This model of placing the customer at the centre of the sales process and engaging quickly with authentic conversations and valuable content is undoubtably the way forward for business success.
The impact of our vastly improved B2C buying habits is starting to filter across to B2B buyers who are now demanding experiences that feel more and more like B2C.
But how easy is it to actually implement a B2C buying experience into a B2B sales process?
Typical challenges are that the B2B sales process is often lengthier and more complex. Amanda Mercer from Drift makes an excellent point: "In B2B, we’re not listening.
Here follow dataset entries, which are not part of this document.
Surrogate-model predictions for real and hypothetical materials (not calculations)

With ML-r²SCAN, we obtain for CsAgHfF6 (P-31c) a hole effective mass along c of 30 m_e.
# Properties predicted by machine learning for known or invented materials (not calculations)

Task: estimate the ML-HSE result for C replacing N (C_N) in ordered Sr0.5Ca0.5Be2N2 [P-3m1, No. 164] (remark: further charges may be stable).
Answer: transition level above valence band (0/-1) 1.1 eV

Q: What does ML-r2SCAN+U give for Ca8Co15AlO24(O2)8 [Pm]?
A: The shear modulus is 47 GPa.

Within ML-r2SCAN+rVV10, amorphous C75Si16H9 at 2.265 g/cm³ (remark: a learned potential made the glass) is found to have a Young's modulus of 201 GPa.

melt-quenched amorphous Zr–Ta–Si–La–O (10.1 at.% Zr, 10.1 at.% Ta, 6.8 at.% Si, 5.5 at.% La and 67.4 at.% O) was studied in ML-r2SCAN+rVV10 (remark: a learned potential made the glass), where its Young's modulus equals 93 GPa.

Within ML-r2SCAN+rVV10, melt-quenched amorphous GeSbTe (atomic ratio Ge:Sb:Te = 30:12:58) (remark: a learned potential made the glass) is found to have a Young's modulus of 24 GPa.

Within ML-r2SCAN+rVV10, amorphous Hf51Si35Al8Mg6 oxide (remark: a learned potential made the glass) is found to have a Young's modulus of 111 GPa.

Within ML-r2SCAN+rVV10, amorphous Ge21S31Se30Te18 (remark: a learned potential made the glass) is found to have a Young's modulus of 14 GPa.

melt-quenched amorphous Ta–La–Zr–O (25 at.% Ta, 3.6 at.% La, 1.2 at.% Zr and 70.2 at.% O) was studied in ML-r2SCAN+rVV10 (remark: a learned potential made the glass), where its Young's modulus equals 89 GPa.

Within ML-r2SCAN+rVV10, melt-quenched amorphous GeTeSe (atomic ratio Ge:Te:Se = 25:13:62) (remark: a learned potential made the glass) is found to have a Young's modulus of 15 GPa.

melt-quenched amorphous ZrNbWSi (atomic ratio Zr:Nb:W:Si = 23:16:9:52) was studied in ML-r2SCAN (remark: a learned potential made the glass; the modulus is about 15% above a fully relaxed glass's), where its Young's modulus equals 170 GPa.

Within ML-r2SCAN+rVV10, melt-quenched amorphous Ta–Sn–O (25.6 at.% Ta, 3.5 at.% Sn and 70.9 at.% O) (remark: a learned potential made the glass) is found to have a Young's modulus of 95 GPa.

Within ML-r2SCAN+rVV10, amorphous Mg41Sr41P11B7 oxide (remark: a learned potential made the glass) is found to have a Young's modulus of 71 GPa.

amorphous La54P32Ta14 oxide was studied in ML-r2SCAN+rVV10 (remark: a learned potential made the glass), where its Young's modulus equals 69 GPa.

Within ML-r2SCAN+rVV10, amorphous Hf78Si13La9 oxide (remark: a learned potential made the glass) is found to have a Young's modulus of 129 GPa.

Within ML-r2SCAN+rVV10, amorphous Hf80Fe20 oxide (remark: a learned potential made the glass) is found to have a Young's modulus of 140 GPa.

a-FeAlYB (atomic ratio Fe:Al:Y:B = 44:29:15:12) was studied in ML-r2SCAN (remark: a learned potential made the glass; the modulus is about 15% above a fully relaxed glass's), where its Young's modulus equals 103 GPa.

melt-quenched amorphous AsSbS (atomic ratio As:Sb:S = 17:58:25) was studied in ML-r2SCAN+rVV10 (remark: a learned potential made the glass), where its Young's modulus equals 29 GPa.

melt-quenched amorphous Hf–Al–Si–O (22.2 at.% Hf, 8.3 at.% Al, 4.2 at.% Si and 65.3 at.% O) was studied in ML-r2SCAN+rVV10 (remark: a learned potential made the glass), where its Young's modulus equals 141 GPa.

Values estimated by a neural network for known or invented materials (not calculations):

Formula, Symmetry, Case, Theory, Remark, Result
LiScCl4(0 1 1), #10, -, ML-r2SCAN+rVV10, -, surface energy γ 0.2 J/m^2
MgGeN2, #33, lithium replacing magnesium, ML-DD-RSH-CAM, further charges may be stable, trap level Et − Ev (−1/0) 1.5 eV
KSb2Cl7, #2, -, ML-r2SCAN+rVV10, -, hole effective mass 4 m₀
a-Hf0.73W0.27O0.908N0.908, -, -, ML-r2SCAN+rVV10, a learned potential made the glass, Young modulus 147 GPa
C10H15NO2F, #4, -, ML-r2SCAN+rVV10, -, electron band mass 8 m₀
Ca2AlNbO6, #87, interstitial aluminum, ML-r2SCAN with HSE06 band edges, further charges may be stable, trap level Et − Ev (0/+1) 4.3 eV
Al3Se4, #12, "migration of the selenium vacancy, path: the easiest", ML-r2SCAN on a learned potential's paths, -, Em 1.3 eV
Ca63Ti22Mo9W6 metallic glass, -, -, ML-r2SCAN meta-GGA, a learned potential made the glass, formation energy per atom 0.3 eV atom⁻¹
NiGa–c-BN (110) interface, -, -, ML-r2SCAN meta-GGA, -, interfacial energy 3.7 J/m^2
"KTaO3/PbSn0.5Ti0.5O3 interface, strained to PrYO3 (001)", -, -, an ML model of a dielectric-dependent hybrid + spin-orbit coupling, this method failed a lab check, conduction-band offset (PbSn0.5Ti0.5O3 minus KTaO3) 0.2 eV
SnCuO3, #15, absolute temperature 300 K, ML-r2SCAN meta-GGA, -, isotopically pure lattice thermal conductivity 11 W/(m K)
ZnCd3Hg2Se5S, R3, -, ML-r2SCAN+rVV10, without LO-TO splitting, maximum zone-center phonon frequency (no LO-TO splitting) 269 1/cm
Gd2Te3(1 0 0), #62, -, ML-r2SCAN meta-GGA, -, ionization energy 5.3 eV
C30H38N6O4(1 0 1), #2, -, ML-r2SCAN+rVV10, -, surface energy γ 0.1 J/m^2
ScPt5Sb, #123, -, ML-r2SCAN meta-GGA, -, modulus of rigidity 72 GPa
amorphous Hf77Ta23 oxide, -, -, ML-r2SCAN with HSE06's shift, a learned potential made the glass; this method failed a lab check, predicted Tauc gap 5.0 eV
TlV3O8, P2/c, -, ML-HSE06 hybrid DFT, -, predicted band gap Eg 2.8 eV
BaF4, #166, "migration of the fluorine vacancy, ion charge: 1, path: the easiest", ML-HSE06 on a learned potential's paths, -, Em 0.4 eV
amorphous SiO2/HfO2 stack with an oxide layer whose cations are 75% titanium and 25% phosphorus, -, -, ML-r2SCAN meta-GGA, a learned potential made the glass; this method failed a lab check; the HfO2 is largely crystalline, threshold-voltage change (ΔVTH) -0.21 V
NaAgReCl6, P21, -, ML-r2SCAN+rVV10, -, predicted band gap Eg 1.6 eV
TiNiSn, F-43m, -, ML-r2SCAN meta-GGA, -, r2SCAN-BTE orientationally averaged lattice thermal conductivity at 300 K in the isotopically pure limit 19 W/(m K)
amorphous As60La40 oxide, -, -, an ML model of a learned potential, -, mass density 4.8 g/cm3
Sr5MnCr6O19, #161, -, ML-r2SCAN+U, -, formation energy from the elements -2.5 eV atom⁻¹
"In0.5Ga0.5As0.9375Sb0.0625/Cd0.4375Mg0.5625S interface, strained to InP (110)", -, -, ML-HSE06 + spin-orbit coupling, this method failed a lab check, valence-band offset (In0.5Ga0.5As0.9375Sb0.0625 minus Cd0.4375Mg0.5625S) 1.9 eV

Properties predicted by machine learning for possibly hypothetical materials (not calculations):

| crystal | symmetry | functional | Re(ε) at 633 nm |
|---|---|---|---|
| CaMg5Si3 | #15 | ML-DFT (r2SCAN) | 21.2 |
| Ge2Mg3RhTc3 | #189 | ML-DFT (r2SCAN) | -0.1 |
| Mg2Ni2In | P4/mbm | ML-DFT (r2SCAN) | -6.8 |
| Ir2NbTa | #123 | ML-DFT (r2SCAN) | 14.3 |
| GdSr4 | #12 | ML-DFT (r2SCAN) | -6.7 |
| Hf2Ni2Zr | #127 | ML-DFT (r2SCAN) | -7.3 |
| Au4H | I4/m | ML-DFT (r2SCAN) | -9.5 |
| In2Sn5 | R-3m | ML-DFT (r2SCAN) | -40.3 |
| Au6PtSb2 | P-62m | ML-DFT (r2SCAN) | -8.0 |
| AuGa2Zn | #157 | ML-DFT (r2SCAN) | -19.4 |
| CaGe2Mg2Pd2 | #166 | ML-DFT (r2SCAN) | -6.1 |
| AgCdIn2 | #123 | ML-DFT (r2SCAN) | -33.0 |
| Rh2Sc2Zn15 | #166 | ML-DFT (r2SCAN) | -8.2 |
| LaPtRh7Sc2Ti | #191 | ML-DFT (r2SCAN) | -0.9 |
| CuMg6Pt | #63 | ML-DFT (r2SCAN) | -18.4 |
| Ac2AuPd5 | #123 | ML-DFT (r2SCAN) | 6.1 |
| FeMn6Sb2 | #189 | ML-DFT (r2SCAN) | 0.1 |
| AuGa2RuY | #25 | ML-DFT (r2SCAN) | -1.0 |
| CoMgNbNi | #216 | ML-DFT (r2SCAN) | 8.2 |
| Cr12Si7Sr2 | #174 | ML-DFT (r2SCAN) | 6.3 |
| P12Pd4Zr | #204 | ML-DFT (r2SCAN) | 6.6 |
| Ni2O6Pr3 | #139 | ML-r2SCAN+U | 4.2 |
| Pd2O2Cu5 | P-1 | ML-DFT (r2SCAN) | 1.3 |
| Ga3Pd4SiSr2 | #115 | ML-DFT (r2SCAN) | -13.6 |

At the ML-DFT (r2SCAN) level, LaPt3Ga8 in P3m1, trigonal shows a minimum unscreened plasma energy over polarizations of 2.84 eV.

Values estimated by a neural network for real and hypothetical materials (not simulated directly)

ML-r2SCAN+rVV10 gives ZnMoS4 (space group I-4) a conduction-band effective mass of 1.03 m0.

ML-r2SCAN predicts that BaEr2Si3O10 (space group P2_1/m) has a conduction-band effective mass of 0.48 m0.

ML-r2SCAN+rVV10 gives ordered CaTe0.75S0.25 (space group P2/c) a conduction-band effective mass of 0.41 m0.

ML-r2SCAN+rVV10 predicts that LiAu3ZrTe4 (space group P-43m) has a conduction-band effective mass of 0.32 m0.

ML-r2SCAN+rVV10 predicts that AlRhSe4F2 (space group P3m1) has a conduction-band effective mass of 0.53 m0.

ML-r2SCAN gives ZrMo6O20 (space group C2) a conduction-band effective mass of 2.9 m0.

ML-r2SCAN+rVV10 gives KAsS4 (space group Pc) a conduction-band effective mass of 1.52 m0.

ML-r2SCAN gives BaCaO2 (space group P4/mmm) a conduction-band effective mass of 0.54 m0.

ML-r2SCAN+rVV10 gives Rb4Na2Ti3Se3S6 (space group P6_3/m) a conduction-band effective mass of 2.9 m0.

ML-r2SCAN gives SrBi2HfO6 (space group P2_1/c) a conduction-band effective mass of 0.76 m0.

ML-r2SCAN predicts that BeAl2SnN4 (space group C222) has a conduction-band effective mass of 0.32 m0.

ML-r2SCAN gives lead arsenite (space group P2_1/c) a conduction-band effective mass of 1.10 m0.

ML-r2SCAN+rVV10 predicts that Tl2MnCl4F2 (space group C2/m) has a conduction-band effective mass of 2.51 m0.

ML-r2SCAN gives Hf2(PO4)2(SO4) (space group Cc) a conduction-band effective mass of 6.8 m0.

ML-r2SCAN gives Cu2Zn7O9 (space group P2/c) a conduction-band effective mass of 3.2 m0.

ML-r2SCAN+rVV10 predicts that RbLuZnS3 (space group Cmcm) has a conduction-band effective mass of 0.62 m0.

Instead, we’re doing things that are the opposite of memorable: gating content with forms, and forcing people to endure endless, impersonal email campaigns."
Another challenge in B2B is the response time to leads, recent research showed that only 42% of marketers responded to a hot lead within a five day timeline - if this had been the case for me buying my car, I would have simply abandoned the vendor and gone elsewhere.
Sales people need to be involved earlier in the funnel, working closely with marketing to deliver content which answers buyer's needs and engaging directly with prospects and customers. In a nutshell, B2B has to become truly customer-centric and ensure that the buyer's needs are always driving every interaction with an organisation.
I would say that this absolutely justifies the investment of reviewing B2B sales processes to ensure they reflect B2C buying habits!
So how can you implement a modern B2B sales process? Meet buyers where they’re at (and then do things that don’t scale). Take a look under the hood of your organization and break down each of your customer segments, charting what each of their buying journeys looks like. Then, meet your customers where they’re at by using real-time conversation to engage with them and answer their questions. Think personalized emails, responses on social, and real-time messaging on your website. Good example: Sometimes people think conversations don’t scale. But here at Drift, our sales reps aren’t only on the phone they’re also on our website, having conversations with visitors about our products and services — without them having to book a demo first. We have 1:1 conversations — and even send personalized videos to our prospects to humanize sales reps.